The base measure $H$ represents our prior belief about the distribution of the data. $\alpha$ is called concentration parameter: $\alpha$ is small, the resulting distributions tend to concentrate on fewer clusters, effectively encouraging sparsity. Conversely, a larger $\alpha$ allows for a richer, more diverse set of clusters.
Choosing number of Clusters
Dirichlet processes are related to finding the best number of clusters (See Clustering).
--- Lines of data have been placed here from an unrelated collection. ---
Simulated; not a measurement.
{"formula": "ScVO3", "space_group": "R-3", "property": "relaxed structure and formation energy", "method": {"name": "r²SCAN+U (U = 1 eV on V)", "program": "dft", "known_error": "On oxides and halides with a U in our tests, it missed measured formation enthalpies by 0.03 eV per atom and volumes by 1% on average. Its competing phases and elements may have used any of our builds. Put on one zero, their energies agreed within 0.13 meV per atom in nine of ten, but about one magnetic run in fifty ended in another state."}, "notes": ["A learned potential took the relaxation's first steps, and DFT finished it. No distortion of lower symmetry was looked for, except any that an order of spins or orbitals brings, so the crystal may be unstable against one.", "The hull is built from a list of measured and predicted phases of these elements, in the same method. Most of those were relaxed by a learned potential and then loosely by DFT, which in a few left the potential's cell as it was.", "The energies of the metals with a U, and of O₂, F₂ and Cl₂, each have a shift that is fitted to measured formation enthalpies.", "The formation energy is relative to hcp Sc (ferromagnetic in r²SCAN, unlike the real metal; the moments lower that metal by about 40 meV per Sc atom), V's fitted energy and O₂'s fitted energy.", "In our tests on oxides, the gap in r²SCAN with a U missed measured ones by 0.5 eV on average, and was about as often too wide as too narrow.", "r²SCAN+U can choose the wrong magnetic order, or give one to a crystal that really has none."], "caution": "Some of these results are doubtful; see the notes after them.", "values": {"formation_energy_eV_per_atom": -3.185, "energy_above_hull_meV_per_atom": 46, "band_gap_eV": 1.17, "gap_is_direct": false, "least_direct_gap_eV": 1.26, "density_g_per_cm3": 4.37, "volume_Å3_per_atom": 10.94, "magnetic_order": "ferromagnetic", "kind_of_order_is_decided_in_this_method": false, "net_moment_μB_per_formula_unit": 2.0, "dimensions_of_bonding": 3, "is_polar": false, "nearest_neighbours_Å": {"V–O": 2.01, "Sc–O": 2.04}, "neighbours": {"Sc": "6 O (3 at 2.04 and 3 at 2.21 Å) [ScO₆ octahedron, angles 75 to 104°]", "V": "6 O (3 at 2.01 and 3 at 2.07 Å) [VO₆ octahedron, angles 81 to 101°]", "O": "2 V at 2.01 and 2.07 Å and 2 Sc at 2.04 and 2.21 Å"}, "shortest_distances_of_other_pairs_Å": {"Sc–V": 2.93, "V–V": 3.03, "Sc–Sc": 3.09}, "lowest_mixture_of_other_formulas": [{"formula": "Sc2O3", "space_group": "Ia-3", "share_of_atoms": 0.5, "formation_energy_eV_per_atom": -3.946, "structure_is_from": "the Materials Project"}, {"formula": "V2O3", "space_group": "C2/c", "share_of_atoms": 0.5, "formation_energy_eV_per_atom": -2.517, "structure_is_from": "the Materials Project"}], "energy_above_that_mixture_meV_per_atom": 46}, "structure": {"cell": {"a": 5.197, "c": 14.026}, "sites": [["Sc", "6c", 0, 0, 0.1405], ["V", "6c", 0, 0, 0.3491], ["O", "18f", 0.0092, 0.3042, 0.2522]], "relaxed_in": "r²SCAN+U (U = 1 eV on V)", "before_relaxation": {"source": "a calculated one from the Alexandria database", "space_group": "R-3", "cell": {"a": 5.261, "c": 14.222}, "sites": [["Sc", "6c", 0, 0, 0.1404], ["V", "6c", 0, 0, 0.3488], ["O", "18f", 0.0073, 0.3034, 0.2517]]}}, "notes_on_the_results": {"notes": ["Another state ties with parallel spins, which are shown by convention.", "Through its 6 O, Sc shares a face with 1 V, edges with 3 Sc, and corners with 9 V. Through its 6 O, V shares a face with 1 Sc, edges with 3 V, and corners with 9 Sc.", "Another structure of this formula, one from the Materials Project in space group Pnma, lies 11 meV per atom below the crystal. That structure has a formation energy of −3.196 eV per atom and 10.3 Å³ per atom, and is listed with 20 atoms in its primitive cell. On its own mesh of k-points, that structure's gap is 1.2 eV in r²SCAN+U (a full calculation may find another magnetic order, and a gap that differs by about 1 eV).", "The magnetic order is undecided, since the lowest states are too close to rank with confidence.", "The gap depends on the order: in r²SCAN+U and on the same k-points, another state, with opposed spins and no net moment, has a gap that is 0.26 eV wider.", "Occupations of the d shells' natural orbitals, out of 1 for each spin, with U = 1 eV on V: V, majority 0.97 × 2, 0.24 × 2, 0.15 and minority 0.21 × 2, 0.09, 0.07 × 2.", "The electrons with a U may settle in several states, and this is the lowest that a search found in this cell.", "The band gap is indirect, from a point near k = (0.13, 0.5, 0.38) to Γ. Both edges of the gap belong to the majority spin. The least direct gap within one spin lies at Γ. Here k is in the reciprocal axes of the conventional cell."]}, "run_times": {"relaxation_and_ground_state": ["The learned potential PET-OMat, first guess at the structure, which DFT may not use (10 atoms): 10 s on 4 vCPUs (AMD EPYC).", "r²SCAN+U single point, 13 runs: from 6 s (10 atoms, 98 k-points, light settings) to 20 s (10 atoms, 7×7×7 k-mesh, spin-polarised) on 4 vCPUs (AMD EPYC), summing to 2.2 min.", "r²SCAN+U single point, 8 runs (spin-polarised): from 7 s (10 atoms, 8×8×8 k-mesh) to 34 s (40 atoms, 64 k-points, light settings) on 16 vCPUs (AMD EPYC), summing to 2.1 min.", "r²SCAN+U search for the lowest filling of the orbitals, 2 runs (10 atoms, 25 k-points, spin-polarised, light settings): 5 to 21 s each on 4 vCPUs (AMD EPYC).", "r²SCAN+U relaxation, 2 runs (spin-polarised): 7 s (10 atoms, 98 k-points, 6 steps) and 29 s (20 atoms, 48 k-points, 10 steps) on 16 vCPUs (AMD EPYC).", "r²SCAN+U single point with band energies, 2 runs (10 atoms, 8×8×8 k-mesh, spin-polarised): 8 s (bands at 18 k-points) and 13 s (bands at 92 k-points) on 16 vCPUs (AMD EPYC).", "Together these used 59 vCPU-minutes."]}}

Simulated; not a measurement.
{"formula": "Sc5Bi4Te", "space_group": "I4/m", "property": "phonon-limited electrical resistivity", "method": {"name": "Harmonic phonons and their coupling to the electrons by linear response in PBEsol, with spin–orbit coupling, and then the Boltzmann equation, whose result our own script scales to the converged plasma energy", "program": "dft", "known_error": "In our tests on 16 heavy metals it gave 0.6 to 1.3 times the measured resistivities, and typically 0.85 times."}, "notes": ["The mesh of phonons stands for a supercell 12 Å wide. The electrons' smearing of 0.4 eV, with which the phonons were calculated, can hide a weak charge-density wave. For the sums over the Fermi surface, the phonons and their coupling were interpolated onto a much denser mesh.", "The resistivity that is given without an axis is the inverse of the conductivity's mean over directions, the mean free path is a mean too, and the plasma energy a root mean square.", "In our tests on 19 superconductors, which were without spin–orbit coupling, λ in PBEsol missed the value inferred from experiment by a factor of 1.4 on average.", "It's in PBEsol since we don't run r²SCAN's linear response with spin–orbit coupling."], "caution": "Some of these results are doubtful; see the notes after them.", "values": {"resistivity_300K_microohm_cm": 27, "resistivity_by_axis_300K_microohm_cm": {"a": 26, "c": 27}, "resistivity_rise_300K_percent_per_K": 0.36, "resistivity_77K_microohm_cm": 4.3, "resistivity_of_8nm_wire_along_best_of_three_axes_300K_microohm_cm": 46, "current_weighted_mean_free_path_300K_nm": 10, "drude_lifetime_300K_fs": 19, "electronic_thermal_conductivity_by_wiedemann_franz_300K_W_per_m_K": 27, "plasma_energy_eV": 3.1, "plasma_energy_by_axis_eV": {"a": 3.1, "c": 3.1}, "root_mean_square_fermi_speed_1e6_m_per_s": 0.53, "states_of_both_spins_at_fermi_level_per_eV_per_atom": 0.34, "electron_phonon_coupling_lambda": 0.19, "transport_electron_phonon_coupling": 0.23, "phonon_energy_below_which_half_of_the_transport_coupling_lies_meV": 21, "phonon_energy_below_which_half_of_the_resistivity_at_77K_lies_meV": 11}, "structure": {"cell": {"a": 9.421, "c": 5.958}, "sites": [["Sc", "2a", 0, 0, 0], ["Sc", "8h", 0.1986, 0.3992, 0], ["Bi", "8h", 0.1, 0.7006, 0], ["Te", "2b", 0, 0, 0.5]], "relaxed_in": "r²SCAN+rVV10", "starting_structure": "a calculated one from the Alexandria database"}, "ground_state": {"method": "r²SCAN+rVV10", "program": "dft", "energy_above_hull_meV_per_atom": 8, "magnetic_order": "none"}, "notes_on_the_results": {"notes": ["The values aren't for the structure given, but for the one to which it relaxes again in PBEsol without dispersion forces or spin–orbit coupling, where its volume is 2.3% smaller.", "In μΩ cm, the resistivity is 1207 times the transport coupling, λ_tr, over the square of the plasma energy in eV, times 0.96 for how fully 300 K excites the phonons, and times 0.99 for the rest: the current favours the states that scatter least, and the bands change within kT of the Fermi level. The rise with temperature and the value at 77 K are by Ziman's formula, which at 77 K lay 10 to 80% above the full Boltzmann equation in our tests.", "The wire is a square one along c, the best of three directions at right angles, whose walls scatter every electron diffusely. Wires in other directions may differ: in our two tests on cubic metals, they gave up to 7% more in NiAl, and about twice as much in ReO₃.", "The mean free path isn't scaled to the converged plasma energy, and its convergence with the mesh for the Fermi surface wasn't checked. With an eighth of the points on the mesh for the Fermi surface, the resistivity comes out 1% lower, and the wire's differs by 1%. The full mesh's density of states is within 3% of the converged one. The phonons' own mesh wasn't refined."]}, "run_times": {"this_property": ["PBEsol single point, 2 runs (10 atoms): 6 s (32 k-points) and 29 s (360 k-points) on 4 vCPUs (Intel Xeon).", "PBEsol relaxation (10 atoms, 160 k-points, 5 steps): 7 s on 16 vCPUs (AMD EPYC).", "PBEsol+SOC DFPT electron–phonon coupling with its ground state, Boltzmann resistivity and Eliashberg equations (10 atoms, 6×6×6 k-mesh, 2×2×2 q-mesh, 14×14×14 fine k- and q-mesh): 2.4 h on 60 vCPUs (Intel Xeon).", "Together these used 145 vCPU-hours."]}}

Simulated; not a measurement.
{"formula": "K3CdNi2F9", "space_group": "P-3m1", "property": "magnetic ordering temperature, exchange couplings and magnons", "method": {"name": "r²SCAN+U (U = 2.4 eV on Ni) fit to collinear orders' energies, with a classical Monte Carlo", "program": "The DFT code and UppASD 6.0.2", "known_error": "On oxides and fluorides with a U it was mostly too low, and came within a quarter of the measured ordering temperature for 7 of 9 in our first test but only 1 of 11 in a second, where it gave 0.1 to 2 times the measured one, and it was far too high for a ferromagnetic iodide."}, "notes": ["The couplings are from the energies of collinear orders, with the relaxed crystal held. 12 runs were made, in cells of up to 30 atoms. The k-meshes have 24 to 64 points.", "The magnons are from linear spin-wave theory without anisotropy.", "The Curie–Weiss temperature is much rougher than an ordering temperature, and can have the wrong sign where couplings compete.", "A coupling's neighbours are the number of such pairs that an atom of its first site has, on average.", "With the same couplings, quantum spins S would have mean-field and Curie–Weiss temperatures (S + 1)/S times as large as these classical ones.", "With a U the couplings and magnons may still be too strong. Classical spins order too low, which can hide that in the temperature.", "The remaining notes are on the crystal's structure and ground state.", "In our tests on five chlorides and bromides, the gap in r²SCAN with a U was up to 1.5 eV too narrow. We have tested no fluoride, whose gap may be several eV too narrow.", "r²SCAN+U can choose the wrong magnetic order, or give one to a crystal that really has none."], "values": {"neel_temperature_K": 64, "mean_field_temperature_K": 126, "curie_weiss_temperature_K": -141, "model_keeps_the_order": true, "magnon_bandwidth_meV": 32, "fastest_magnon_speed_km_per_s": 11, "slowest_magnon_speed_km_per_s": 7.5, "mean_spins_with_what_they_induce_μB": {"Ni": 2.0}, "chief_couplings": [{"pair": "Ni–Ni", "distance_Å": 4.05, "neighbours": 3, "spins": "opposed", "J_meV": -11.0}, {"pair": "Ni–Ni", "distance_Å": 5.83, "neighbours": 6, "spins": "parallel", "J_meV": -0.33}, {"pair": "Ni–Ni", "distance_Å": 5.98, "neighbours": 3, "spins": "opposed", "J_meV": -0.47}]}, "structure": {"cell": {"a": 5.828, "c": 7.197}, "sites": [["K", "1a", 0, 0, 0], ["K", "2d", "1/3", "2/3", 0.3237], ["Cd", "1b", 0, 0, 0.5], ["Ni", "2d", "1/3", "2/3", 0.8436], ["F", "3e", 0.5, 0, 0], ["F", "6i", 0.1742, 0.8258, 0.6811]], "relaxed_in": "r²SCAN+U (U = 2.4 eV on Ni)", "starting_structure": "a calculated one from the Alexandria database"}, "ground_state": {"method": "r²SCAN+U", "program": "dft", "energy_above_hull_meV_per_atom": 11, "magnetic_order": "antiferromagnetic"}, "notes_on_the_results": {"notes": ["They are fitted to E = −Σ J e·e over pairs of unit vectors, so a positive J favours parallel spins. There are 5 couplings, out to 7.2 Å, which take in those of longer bonds. Of the couplings, 2 are too small to tell from none, and taken as none. The fit misses the energies by 0.05 meV per spin, where those energies span 34 meV per spin.", "All of one atom's couplings add up to: Ni +32.5 meV. In such a sum each counts as positive where it favours this order. In the model, parallel spins lie 34 meV per spin above this order, with the structure held.", "In the model this order is stable against every small turn, so no spiral, canting or other order lies lower."]}, "run_times": {"this_property": ["r²SCAN+U single point, 5 runs (spin-polarised): from 20 s (15 atoms, 4×4×4 k-mesh) to 60 s (30 atoms, 36 k-points) on 4 vCPUs (Intel Xeon), summing to 3.6 min.", "r²SCAN+U single point, 7 runs (30 atoms, 24 k-points, spin-polarised): 10 to 21 s each on 16 vCPUs, summing to 1.7 min.", "UppASD, classical Heisenberg Monte Carlo temperature scan with the model's ground state and spin waves (2 spins and 12 couplings per cell, supercells of some thousands of spins): 28 s on 16 vCPUs (AMD EPYC).", "Together these used 49 vCPU-minutes."]}}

It is a non-parametric way (meaning it can grow with the data) to find that number.
Stick Breaking 🟨++
We have dome something similar to $GP$ in Gaussian Processes: the difference is sequential sampling compared to sampling all of the points at once using the difficult multivariate distribution.
We would like to sample $(\rho_{1}, \dots, \rho_{k}) \sim \text{Dir}(\alpha_{1}, \dots, \alpha_{k})$. So now we just sample the first $\rho_{1}$ and then sample the second conditioned on the first observation (So we have a beta distribution now) and so on, until we finish the possible clusters.
Image from the slides.
Griffiths-Engen-McCloskey distribution 🟨++
This distribution is just a generalization of the stick breaking process. We write $\rho \sim GEM(\alpha)$ which means breaking according the distribution $\text{Beta}(1, \alpha)$. if alpha is smaller then the stick is longer. So we can interpret the parameter $\alpha$ as some sort of variable of the remaining stick length.
Using the above image, we can define the stick breaking patterns using constant values $1, \alpha$, which correspond to GEM distribution, a dirichlet process with concentration measure $\alpha$ and base measure $H$.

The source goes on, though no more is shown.